Tom Harrell
The Time Of The Sun HIGH NOTE 7222 ★★★★

The first 20 seconds of Tom Harrell’s latest High Note release set an appropriately high bar for what’s to come—as in, 93 million miles high. The disc kicks off with a mesmerizing shimmer of circular sounds reminiscent of some cross between a time-lapsed cymbal crash and an aquatic sonic boom. In fact, the sounds are three recordings of “harmonies produced by the magnetic field in the outer atmosphere of the sun," as the disc jacket indicates.

This stirringly beautiful opening becomes a point of departure for the title track, an ethereal slow-burner that exemplifies the increasingly heady material Harrell and his cur- rent quintet have been forging since 2006. Cementing the foundations of Harrell’s gorgeously inventive melodic ideas, the group’s top-notch rhythm section employs funk-filled rhythms here as adroitly as their leader finds inspiration in the melodies of the solar system.

On “Ridin’," the funkiest track, drummer Johnathan Blake diverges from his
otherwise spacey atmospheric underlays to deliver a series of swinging grooves complemented by Danny Grissett’s Rhodes.
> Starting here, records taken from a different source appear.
## Hf3NbC4 in R-3m
r2SCAN meta-GGA results
permittivity at 633 nm (ε1): 7.6
permittivity at 633 nm (ε2): 12

## ordered Cs0.8Rb0.2Br in Immm
r2SCAN+rVV10 results
electron density of states mass: 0.38 m_e
effective density of conduction states at 300 K: 5.9e+18 per cm³
distance to the next conduction band: 0.65 eV
hole mass: 5.0 m_e
hole density of states mass: 14 m_e
effective density of valence states at 300 K: 1.3e+21 per cm³

## Hf4Zr5 in I4/mmm
r2SCAN meta-GGA results
field gradient Vzz (Hf): -2.22 ×10²¹ V/m²
field gradient's asymmetry (Hf): 0.72
quadrupole coupling size (Hf): 181 MHz
highest NQR line (Hf): 36.6 MHz

## Ag2SnF6 in P21/c
r2SCAN shifted to the HSE06 gap results
refractive index at long wavelengths: 1.52
electronic permittivity: 2.31
refractive index at 589 nm: 1.53
birefringence at long wavelengths: 0.004
birefringence at 589 nm: 0.004
Abbe number: 51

Computed values

compound  symmetry  case  functional  remark  computed band gap Eg [eV]
WGe2  I4/mmm  -1.2% biaxial strain in the (110) plane  DFT-HSE06  -  0.00
monoclinic Cs2 I4 O2 U1  C2/m, #12  -  DFT-HSE06  -  2.37
monoclinic As3 Hf1 La1 Zn1  P2₁/m, #11  +1.2% uniaxial strain along [001]  DFT-HSE06  -  0.00
AuAgPd6In4  P3m1  -  DFT-PBEsol  -  0.00
Hf3PtS2Se6  P2/m  +1% uniaxial strain along [010]  r²SCAN50  -  3.10
Pb5SnS5Se  Pm  +1% uniaxial strain along [100]  DFT-HSE06  -  0.69
CaAuO2  Cmmm  on the lattice of SrAuO2  MS2  -  0.00
tetragonal Ni4 Pt4 Ta1  I4/mmm, #139  -  DFT-HSE06  -  0.00
rhombohedral As3 B1 In4 Sb2  R3m, #160  -  DFT-HSE06  -  0.00
InAl2As3  Imm2  +2% uniaxial strain along [001]  GW (G0W0@PBE)  -  1.81
tetragonal Au3 Pd1 Zr2  P4mm, #99  -  DFT-HSE06  -  0.00
orthorhombic Bi2 Ca1 Sr2  Cmc2₁, #36  +3% biaxial strain in the (001) plane  DFT-PBEsol  -  0.00
hexagonal neptunium(III) fluoride (NpF₃)  P6₃/mmc, #194  -  DFT-HSE06  doubtful  0.00
tetragonal Hf1 O6 Pb2 Sn1  P4/mmm, #123  -  DFT-HSE06  -  3.65
triclinic B1 C2 Sc2 W2  P1, #1  -1.6% biaxial strain in the (001) plane  DFT-r2SCAN  -  0.00
trigonal Al3 O14 Sb1 Si2 Sr3  P321, #150  +1.5% biaxial strain in the (0001) plane  RS-DDH  -  7.33
tetragonal Lu3 N1 Zn1  P4/mmm, #123  -  N12-SX  -  0.00
triclinic C₄H₉NO₂Se  P-1, #2  -  evGW@r²SCAN  -  7.64
rhombohedral Hg4 Te7 Zn3  R3m, #160  R3m order with 29% unlike pairs  DFT-PBEsol  -  0.00
triclinic C₆H₈N₁₀O₁₀  P-1, #2  -  DFT (LDA)  -  2.42
tetragonal Ca2 Ni11 Pd1 V2  I4/mmm, #139  at 2 GPa  DFT-PBEsol  -  0.00
trigonal Ge3 S4 Te2  P3m1, #156  -  HSE06+D3(BJ)  -  0.00
trigonal Ca1 O6 Se1 Ti1  P-31m, #162  -  vdW-DF-cx+U  -  0.00
NiSeBr  C2/m  on the lattice of PdSeBr  DFT-HSE06  -  1.58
First-principles data

Na₄HgP₂ (R3̄m), uniaxial strain ∥ [0001]: -0.75% by LDA → CBM effective mass 0.21 m_e
bismuth(III) telluride (Bi₂Te₃) (C2) by r2SCAN+rVV10 → CBM effective mass 0.12 m_e; vs experimental value: Bi2Te3 (tetradymite, R-3m): electron mass = 0.58 m_e (density-of-states)
CaBF5 (Pmn21) by PBEsol → CBM effective mass 0.71 m_e
BaCaNH (P6₃mc), under uniaxial strain of +2.4% in the [0001] direction, other dimensions fixed by TM → CBM effective mass 2.80 m_e
orthorhombic perovskite bismuth indate (Pna2₁) by PBEsol → CBM effective mass 0.91 m_e
BaSr₃O₃ (Imm2), under biaxial strain of +0.5% in the (001) plane by PBEsol (remark: doubtful: the gap is so narrow that the bands may be inverted) → CBM effective mass 0.24 m_e
Bi₂GeN₂O₂ (P3̄m1) by r2SCAN → CBM effective mass 0.43 m_e
Mg₆GeO₈ (Fm3̄m), under biaxial strain of +0.8% in the (001) plane by PBEsol → CBM effective mass 0.35 m_e
W₄Se₅Te₃ (Cm), uniaxial strain ∥ [010]: +2.4% by LDA → CBM effective mass 0.53 m_e
SbInF₆ (R3̄), under biaxial strain of -0.75% in the (0001) plane by HSE06 (remark: doubtful: it relaxed to a cell whose proportions differ from the given one's by over 8%) → CBM effective mass 0.53 m_e
CaLa₂GeO₆ (R3̄) by PBEsol → CBM effective mass 1.50 m_e
yttrium oxytelluride (Y₂O₂Te) (I4/mmm) by r2SCAN → CBM effective mass 1.72 m_e
Na₂ScPSe₂S₂ (P2/m) by HSE06 → CBM effective mass 0.26 m_e
K₂ScInO₄ (P6̄m2), ε_biax = +2% in the (0001) plane, all other strains zero by HSE06 (remark: doubtful: the k-points may have missed a band edge, or a crossing of bands) → CBM effective mass 0.50 m_e
TlHCl2 (P21/m) by r2SCAN+rVV10 (remark: doubtful: it relaxed to a cell whose proportions differ from the given one's by over 8%) → CBM effective mass 0.53 m_e
C5H4N2O2 (P21/m) by rVV10 (remark: doubtful) → CBM effective mass 2.95 m_e
Ce2HfO6 (P-3m1) by LAK (remark: doubtful) → CBM effective mass 4.79 m_e
Ca₃SeO₆ (R3̄) by LAK → CBM effective mass 0.64 m_e
FrAgSnCl₂F₄ (C2), under biaxial strain of +0.8% in the (001) plane by r2SCAN → CBM effective mass 0.61 m_e
calcium squarate (CaC₄O₄) (I4₁/amd), uniaxial strain ∥ [100]: -0.8% by PBEsol → CBM effective mass 2.13 m_e
C10H10O4Te2 (P-1) by MVS → CBM effective mass 1.25 m_e
Mg₃MoN₄ (Pmn2₁), under biaxial strain of +1.5% in the (010) plane by MS-B86bl → CBM effective mass 2.32 m_e
Cd₄SSe₂Te (I4̄2m) by r2SCAN → CBM effective mass 0.10 m_e
Si₂C₃ (C2/m), under uniaxial strain of +2% in the [100] direction, other dimensions fixed by r2SCAN → CBM effective mass 0.57 m_e
Cd2TaN3 (C2/m) by r2SCAN (remark: doubtful) → CBM effective mass 0.84 m_e
CsSiN (P4/nmm) by r2SCAN+SOC (remark: doubtful: the cells may differ in a second way, such as a distortion that only some of them made, so their differences needn't come from the stated change) → CBM effective mass 4.60 m_e
Hf₃TiO₈ (P4̄m2) by SCAN → CBM effective mass 1.40 m_e
Zn2Cd2SSeTe2 (Amm2) by PBEsol → CBM effective mass 0.07 m_e
IAtCl₂ (P1̄) by r2SCAN+D3(BJ) → CBM effective mass 0.85 m_e
PbGeAl₂F₁₀ (C2) by PBEsol → CBM effective mass 1.65 m_e
BaSrZr₂O₆ (Imm2), uniaxial strain ∥ [100]: +1% by r2SCAN → CBM effective mass 0.68 m_e
As₂S₂Se (R3m), ε_biax = +1% in the (0001) plane, all other strains zero by LAK → CBM effective mass 0.19 m_e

The more contained and Earth-bound “Estuary" moves in tides, with gentle piano teasers lapping at Harrell’s often genius trumpet lines. A swell of energy eventually alters the tune’s direction, as Wayne Escoffery’s tenor challenges the melody with a storm of angular playing. In the final wave, those same sharp angles tumble into a smooth solo finish before being washed away by Harrell’s celestial return.

Start to finish, this is some of Harrell’s most elegant and addictively moving work.
—Jennifer Odell

The Time of The sun: The Time Of The Sun; Estuary; Ridin’; The Open Door; Dream Text; Modern Life; River Samba; Cactus; Otra. (62:25) personnel: Tom Harrell, trumpet, flugelhorn; Wayne Escoffery, tenor saxophone; Danny Grissett, piano, Fender Rhodes; ugonna Okegwo, bass; Johnathan Blake, drums.